When a spouse in a second marriage loses the capacity to exercise good judgment, stepchildren can be thrust into difficult situations: What if one spouse needs care and the other refuses help? Or only one of them can move in with a child—who lives in another state? How do you bridge the financial disparities when one spouse’s care becomes costly? These challenges are more complicated in blended families.

Good planning and early intervention establishing boundaries and clarifying roles can help families manage stress and solve problems.
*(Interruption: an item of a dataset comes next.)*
First-principles data

transition-state theory on ωB97M-V//r2SCAN+rVV10 gives the reaction [C4H7O2]* + Ru(tmm)(CO)3 → [C4H7O2]Ru(tmm)(CO)2* + CO (Ru(tmm)(CO)3 = tricarbonyl(trimethylenemethane)ruthenium) at a full inhibitor layer of butanoic acid (bound by nPrCOOH + OH* → C4H7O2* + H2O; 0.7 per nm²) on methylated amorphous SiO2 (a model of SiOCH), with 2.8 Si-CH3 and 1.4 OH per nm² (1.45 nm² cell, gas at 10 Pa) (remark: not checked against measurements; an unconfirmed saddle; one patch of a glass that a learned potential made; the slab may have a lower form; with estimated vibrations) a log10 of the rate constant of the reaction from the adsorbed state in s⁻¹ (250 °C) of -5.0.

Good planning and early intervention establishing boundaries and clarifying roles can help families manage stress and solve problems. Here are some key issues to address:

  1. For each spouse, who is named to serve as the agent under the Health Care Proxy? Is the Health Care Proxy in effect? Is it time to invoke the Health Care Proxy?
  2. For each spouse, who is named to act as an agent called “attorney in fact” under a Power of Attorney? What powers and limitations do they have? Should they be compensated?
  3. If different agents serve for each spouse, how and when must the agents coordinate with each other?
  4. Which assets do you own jointly with your spouse? With children?
  5. What are the expenses, sources of income, and assets?
  6. Do you have a prenuptial or postnuptial agreement? Who inherits when one of you dies? When both of you are deceased? What are your children’s expectations?
  7. Are any of your children or grandchildren receiving financial assistance or being paid to assist you? Does your family know?
  8. Are there potential conflicts of interest between you and your spouse or among the children?
  9. Does your spouse pose an emotional or physical threat to you?
  10. Do you all get along?

Answers to many of these questions are essential to delivering and financing proper care and protecting your privacy. If you wait until crisis strikes, you and your family can be vulnerable. For elders who still have the capacity to settle their own affairs, with legal guidance and thoughtful planning you can prepare your family to communicate with each other more effectively and create the right team of people to advocate for you.